IAEA Director General Rafael Grossi said “no progress” was made on issues he raised during a visit to Tehran last week, which had hoped to address differences between the agency and Iran.

“Iran’s unwillingness to reach a relatively straightforward compromise with the IAEA reflects poorly on the outlook for the nuclear talks,” said Henry Rome, Iran specialist at the Eurasia Group think tank.

“Iran may calculate that its unconstrained nuclear advances… will put more pressure on the West to give ground in talks quickly,” Rome said, warning this would “likely have the opposite effect”.
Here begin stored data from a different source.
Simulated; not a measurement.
{"series": "Clusters of 3 atoms on Ti(0001)", "what_changes": "the metal", "about": "These values are gathered from the members' own records, and the series may have further members that aren't given here. A pair of members is compared in the methods that have both. The methods disagree on it if two put it in opposite orders, each by more than any stated margin, and it's otherwise too close to tell if one is within that margin. Signs are counted likewise. A percentage is null where the mean size is within the margin. Agreement between methods doesn't show that they're right.", "quantities": [{"quantity": "binding per atom, against lone adatoms, in eV", "methods_and_checks": ["Slab DFT in our DFT code, on the lowest flat and heaped clusters that a search with learned potentials and DFT found. Each semilocal method relaxed those, and any hybrid's or VASP's values are single points. A positive binding is a gain. A cluster is heaped if an atom sits on top of others, or stands over 1.2 Å above one and clearly further from the slab, so an upright one counts. Any other is called flat, and can be tilted, puckered or even three-dimensional. Either may be a saddle. This method missed our own marks against measurements. In r²SCAN+rVV10, dimers' binding on metals had a median error of 47% (0.09 eV; always guessing the measured median gives 34%), too strong in 6 of 14, with the right sign in 10 of 11 changes over 0.1 eV. Lone atoms' binding, nearly all on metals, had a median error of 26% (0.53 eV; always guessing the measured median gives 15%), too strong in 21 of 26, with the right sign in 48 of 62 changes over 0.1 eV. Whether the flat cluster of six is the lower gave the observed wetting in 50 of 59 pairs, and wrongly said 'wets' in 9 and 'does not wet' in 0, while guessing that metals alone are wetted gets 50. No nitride, silica or passivated face was among these."], "members": [{"member": "Ag", "note": "Its own record lists doubts.", "PBEsol": 0.08, "r²SCAN+rVV10": 0.17, "RPBE": 0.06}, {"member": "Al", "note": "Its own record lists doubts.", "PBEsol": 0.21, "r²SCAN+rVV10": 0.27, "RPBE": 0.18}, {"member": "Au", "note": "Its own record lists doubts.", "PBEsol": -0.01, "r²SCAN+rVV10": 0.09, "RPBE": -0.02}, {"member": "Bi", "note": "Its own record lists doubts.", "PBEsol": 0.08, "RPBE": 0.04}, {"member": "Co", "note": "Its own record lists doubts.", "PBEsol": 0.03, "r²SCAN+rVV10": 0.28, "RPBE": 0.04}, {"member": "Cu", "note": "Its own record lists doubts.", "PBEsol": 0.16, "r²SCAN+rVV10": 0.28, "RPBE": 0.14}, {"member": "Ir", "note": "Its own record lists doubts.", "PBEsol": -0.08, "r²SCAN+rVV10": 0.13, "RPBE": -0.13}, {"member": "Mo", "note": "Its own record lists doubts.", "PBEsol": 0.47, "r²SCAN+rVV10": 0.63, "RPBE": 0.51}, {"member": "Ni", "note": "Its own record lists doubts.", "PBEsol": 0.12, "r²SCAN+rVV10": 0.27, "RPBE": 0.12}, {"member": "Pt", "note": "Its own record lists doubts.", "PBEsol": -0.05, "r²SCAN+rVV10": 0.16, "RPBE": -0.05}, {"member": "Rh", "note": "Its own record lists doubts.", "PBEsol": -0.04, "r²SCAN+rVV10": 0.21, "RPBE": -0.04}, {"member": "Ru", "note": "Its own record lists doubts.", "PBEsol": -0.07, "r²SCAN+rVV10": 0.14, "RPBE": -0.06}, {"member": "Sb", "note": "Its own record lists doubts.", "PBEsol": 0.0, "RPBE": -0.06}, {"member": "Sn", "note": "Its own record lists doubts.", "PBEsol": 0.14, "r²SCAN+rVV10": 0.1, "RPBE": 0.02}, {"member": "Ta", "note": "Its own record lists doubts.", "PBEsol": 1.06, "r²SCAN+rVV10": 1.05, "RPBE": 0.99}, {"member": "Ti", "note": "Its own record lists doubts.", "PBEsol": 0.4, "r²SCAN+rVV10": 0.09, "RPBE": 0.33}, {"member": "W", "note": "Its own record lists doubts.", "PBEsol": 0.77, "r²SCAN+rVV10": 0.96, "RPBE": 0.77}], "agreement": {"margin": 0.04, "RPBE against PBEsol": {"on_each_member's_sign": {"agree": 11, "disagree": 0, "too_close_to_tell": 6}, "on_each_pair's_order": {"agree": 108, "disagree": 0, "too_close_to_tell": 28}, "mean_difference": -0.0253, "mean_absolute_difference_as_percent_of_the_mean_size": 14.6, "mean_absolute_difference_in_changes_between_members_as_percent_of_their_mean_size": 13.7}, "r²SCAN+rVV10 against PBEsol": {"on_each_member's_sign": {"agree": 9, "disagree": 3, "too_close_to_tell": 3}, "on_each_pair's_order": {"agree": 62, "disagree": 14, "too_close_to_tell": 29}, "mean_difference": 0.109, "mean_absolute_difference_as_percent_of_the_mean_size": 64.0, "mean_absolute_difference_in_changes_between_members_as_percent_of_their_mean_size": 43.2}}}, {"quantity": "energy per atom over the bulk metal, in eV", "methods_and_checks": ["Slab DFT in our DFT code, on the lowest flat and heaped clusters that a search with learned potentials and DFT found. Each semilocal method relaxed those, and any hybrid's or VASP's values are single points. A positive binding is a gain. A cluster is heaped if an atom sits on top of others, or stands over 1.2 Å above one and clearly further from the slab, so an upright one counts. Any other is called flat, and can be tilted, puckered or even three-dimensional. Either may be a saddle. This method missed our own marks against measurements. In r²SCAN+rVV10, dimers' binding on metals had a median error of 47% (0.09 eV; always guessing the measured median gives 34%), too strong in 6 of 14, with the right sign in 10 of 11 changes over 0.1 eV. Lone atoms' binding, nearly all on metals, had a median error of 26% (0.53 eV; always guessing the measured median gives 15%), too strong in 21 of 26, with the right sign in 48 of 62 changes over 0.1 eV. Whether the flat cluster of six is the lower gave the observed wetting in 50 of 59 pairs, and wrongly said 'wets' in 9 and 'does not wet' in 0, while guessing that metals alone are wetted gets 50. No nitride, silica or passivated face was among these."], "members": [{"member": "Ag", "note": "Its own record lists doubts.", "PBEsol": -0.27, "r²SCAN+rVV10": -0.01, "RPBE": -0.44}, {"member": "Al", "note": "Its own record lists doubts.", "PBEsol": -0.32, "r²SCAN+rVV10": -0.19, "RPBE": -0.28}, {"member": "Au", "note": "Its own record lists doubts.", "PBEsol": -0.95, "r²SCAN+rVV10": -0.7, "RPBE": -1.17}, {"member": "Co", "note": "Its own record lists doubts.", "PBEsol": 0.01, "r²SCAN+rVV10": 0.46, "RPBE": -0.02}, {"member": "Cu", "note": "Its own record lists doubts.", "PBEsol": 0.03, "r²SCAN+rVV10": 0.24, "RPBE": -0.14}, {"member": "Ir", "note": "Its own record lists doubts.", "PBEsol": -0.78, "r²SCAN+rVV10": -0.59, "RPBE": -1.01}, {"member": "Mo", "note": "Its own record lists doubts.", "PBEsol": 1.06, "r²SCAN+rVV10": 1.31, "RPBE": 0.95}, {"member": "Ni", "note": "Its own record lists doubts.", "PBEsol": -0.26, "r²SCAN+rVV10": 0.09, "RPBE": -0.37}, {"member": "Pt", "note": "Its own record lists doubts.", "PBEsol": -1.44, "r²SCAN+rVV10": -1.25, "RPBE": -1.69}, {"member": "Rh", "note": "Its own record lists doubts.", "PBEsol": -0.94, "r²SCAN+rVV10": -0.73, "RPBE": -1.13}, {"member": "Ru", "note": "Its own record lists doubts.", "PBEsol": -0.12, "r²SCAN+rVV10": 0.07, "RPBE": -0.33}, {"member": "Ta", "note": "Its own record lists doubts.", "PBEsol": 1.0, "r²SCAN+rVV10": 1.31, "RPBE": 0.96}, {"member": "Ti", "note": "Its own record lists doubts.", "PBEsol": 0.33, "r²SCAN+rVV10": 0.59, "RPBE": 0.38}, {"member": "W", "note": "Its own record lists doubts.", "PBEsol": 1.57, "r²SCAN+rVV10": 1.91, "RPBE": 1.48}], "agreement": {"margin": 0.04, "r²SCAN+rVV10 against PBEsol": {"on_each_member's_sign": {"agree": 9, "disagree": 2, "too_close_to_tell": 3}, "on_each_pair's_order": {"agree": 86, "disagree": 0, "too_close_to_tell": 5}, "mean_difference": 0.256, "mean_absolute_difference_as_percent_of_the_mean_size": 39.5, "mean_absolute_difference_in_changes_between_members_as_percent_of_their_mean_size": 9.5}, "RPBE against PBEsol": {"on_each_member's_sign": {"agree": 12, "disagree": 0, "too_close_to_tell": 2}, "on_each_pair's_order": {"agree": 83, "disagree": 3, "too_close_to_tell": 5}, "mean_difference": -0.124, "mean_absolute_difference_as_percent_of_the_mean_size": 21.0, "mean_absolute_difference_in_changes_between_members_as_percent_of_their_mean_size": 11.8}}}]}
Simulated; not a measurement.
{"formula": "Ba2In6Sn3", "space_group": "P-62m", "property": "electric field gradients and quadrupole couplings", "method": {"name": "r²SCAN", "program": "dft", "known_error": "In our tests on 74 crystals, 83 quadrupole couplings of various elements lay typically 10% from the measured ones, and within 25% four times in five, though small ones can be far off."}, "notes": ["The gradients are for atoms at rest. Vzz is the tensor's principal value of largest size. A coupling is the size of eQVzz/h, for the isotope's tabulated quadrupole moment Q (Stone, IAEA, INDC(NDS)-0833, 2021). A site's number counts its element's sites in the structure's order.", "Spin–orbit coupling is left out, which can move the gradients at and beside In and Sn. In our tests it moved some heavy elements' by next to nothing, and Bi's in Bi₂Se₃ by over half.", "The remaining notes are on the crystal's structure and ground state.", "r²SCAN puts grey tin, the reference for Sn, about 0.1 eV per atom too far below white tin, the metal (against the real difference in Mehl et al., arXiv:2010.07168). So a metal's formation energy can be about 0.1 eV too high for each Sn atom, as our fit to measured intermetallics also finds, with a wide scatter. That changes its energy above the hull only where elemental Sn is a competing phase."], "caution": "Some of these results are doubtful; see the notes after them.", "values": {"sites": {"Ba": {"Vzz_1e21_V_per_m2": -3.52, "asymmetry": 0.0, "isotope": "137Ba", "quadrupole_coupling_size_MHz": 20.1, "highest_NQR_line_MHz": 10.0}, "In1": {"Vzz_1e21_V_per_m2": 4.08, "asymmetry": 0.72, "Vzz_axis": "at right angles to c", "isotope": "115In", "quadrupole_coupling_size_MHz": 76.2, "highest_NQR_line_MHz": 12.2}, "In2": {"Vzz_1e21_V_per_m2": 1.51, "asymmetry": 0.42, "Vzz_axis": "along c", "isotope": "115In", "quadrupole_coupling_size_MHz": 28.2, "highest_NQR_line_MHz": 4.64}, "Sn": {"Vzz_1e21_V_per_m2": 11.2, "asymmetry": 0.89}}}, "structure": {"cell": {"a": 9.262, "c": 4.682}, "sites": [["Ba", "2c", "1/3", "2/3", 0], ["In", "3f", 0.1891, 0, 0], ["In", "3g", 0.7119, 0, 0.5], ["Sn", "3g", 0.3899, 0, 0.5]], "relaxed_in": "r²SCAN", "starting_structure": "a calculated one from the Alexandria database"}, "ground_state": {"method": "r²SCAN", "program": "dft", "energy_above_hull_meV_per_atom": 114, "magnetic_order": "none"}, "notes_on_the_results": {"notes": ["At In2, a coarser mesh of k-points changes the gradient by 14%.", "By Löwdin's projections, In1's p orbital along the axis of Vzz holds 0.63 electrons, and the two across it 0.65 each on average; In2's p orbital along the axis of Vzz holds 0.58 electrons, and the two across it 0.58 each on average. These counts move charge from anions to cations, so they compare only between sites with like neighbours, and to about 0.03 electron. In our tests an imbalance of under 0.2 electron followed the gradient poorly.", "At Ba and Sn, a coarser mesh of k-points may change the gradient by up to a quarter, or by 0.04 × 10²¹ V/m² where it is small.", "Where the asymmetry is near 1, Vzz's sign and axis say little."]}, "run_times": {"this_property": ["r²SCAN single point with electric field gradients (11 atoms, 686 k-points): 19 s on 16 vCPUs (Intel Xeon).", "r²SCAN single point with electric field gradients (11 atoms, 297 k-points): 58 s on 4 vCPUs (Intel Xeon).", "r²SCAN single point (11 atoms, 396 k-points): 78 s on 4 vCPUs (Intel Xeon).", "Together these used 14 vCPU-minutes."]}}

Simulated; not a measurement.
{"formula": "Mo3OsBe8", "space_group": "P3m1", "property": "plasma frequency and Fermi velocity", "method": {"name": "r²SCAN", "program": "The DFT code and BoltzTraP2 26.3.1", "known_error": "In our tests on 28 metals, its plasma frequencies missed the measured ones by 13% in the median and were mostly too high, most of all in the magnets Fe and FeSn, at 1.7 and 2.6 times the measured."}, "notes": ["BoltzTraP2 interpolated the bands from 523 irreducible k-points. The sums over the Fermi surface are at 300 K, without spin–orbit coupling. The plasma frequency is Drude's, unscreened. All electrons are taken to have one mean free path λ, which isn't calculated. Correlations that make electrons heavier are left out."], "structure": {"cell": {"a": 4.402, "c": 7.215}, "sites": [["Mo", "1a", 0, 0, 0], ["Mo", "1a", 0, 0, 0.3739], ["Mo", "1b", "1/3", "2/3", 0.5015], ["Os", "1b", "1/3", "2/3", 0.8738], ["Be", "1c", "2/3", "1/3", 0.4417], ["Be", "1c", "2/3", "1/3", 0.9385], ["Be", "3d", 0.4974, 0.5026, 0.1856], ["Be", "3d", 0.836, 0.164, 0.6912]], "relaxed_in": "r²SCAN", "starting_structure": "a guess, made by putting other elements into another crystal's structure, and relaxing or resizing it with learned potentials"}, "values": {"plasma_frequency_eV": 4.08, "rms_fermi_velocity_1e5_m_per_s": 5.06, "resistivity_times_mean_free_path_1e-16_ohm_m2": 15.8, "lowest_plasma_frequency_eV": 3.84, "highest_plasma_frequency_eV": 4.51, "resistivity_times_mean_free_path_along_best_axis_1e-16_ohm_m2": 13.4, "resistivity_times_mean_free_path_along_worst_axis_1e-16_ohm_m2": 17.4}, "ground_state": {"method": "r²SCAN", "program": "dft", "energy_above_hull_meV_per_atom": 0, "magnetic_order": "none"}, "notes_on_the_results": {"notes": ["The plasma frequency is 3.84 eV in the ab plane and 4.51 along c, with a root mean square of 4.08. On their own k-mesh, these sums have 0.25 states per eV and atom at the Fermi level.", "The resistivity times λ is 17.4 × 10⁻¹⁶ Ω m² in the ab plane and 13.4 along c, with a harmonic mean of 15.8."]}, "run_times": {"this_property": ["r²SCAN single point with band energies (12 atoms, 450 k-points, bands at 82 k-points): 11 s on 4 vCPUs (AMD EPYC).", "r²SCAN single point with band energies, 4 runs (12 atoms, 450 k-points): from 6 s (bands at 211 k-points) to 26 s (bands at 523 k-points) on 16 vCPUs, summing to 45 s.", "BoltzTraP2, band interpolation and Boltzmann transport, 3 runs (12 atoms, 6 bands): from 4 s (82 irreducible k-points) to 8 s (523 irreducible k-points) on 4 vCPUs (AMD EPYC), summing to 17 s.", "Together these used 14 vCPU-minutes."]}}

“The situation regarding Iran’s nuclear advances is increasingly precarious,” Kelsey Davenport, an expert with the Arms Control Association, told journalists last week.

- Covert programme? -

“Iran is acting like the United States is going to blink first but… pressure is a double-edged sword” which could kill any prospect of the 2015 deal being restored, Davenport added.

“If there are gaps in the IAEA’s monitoring, it will drive the speculation that Iran has engaged in illicit activity, that it has a covert programme, whether there’s evidence to that or not,” Davenport said, which could in turn “undermine the prospects for sustaining the deal”.

In London, top Israel diplomat Yair Lapid was scheduled to meet British Prime Minister Boris Johnson on Monday, and French President Emmanuel Macron in Paris on Tuesday.

In advance of their meeting Truss and Lapid published an article in the Daily Telgraph newspaper saying they would “work night and day to prevent the Iranian regime from ever becoming a nuclear power”.

British foreign minister Liz Truss added in a statement that the UK wanted “Iran to agree to the original JCPOA” but warned that if the talks “don’t work, all options are on the table”.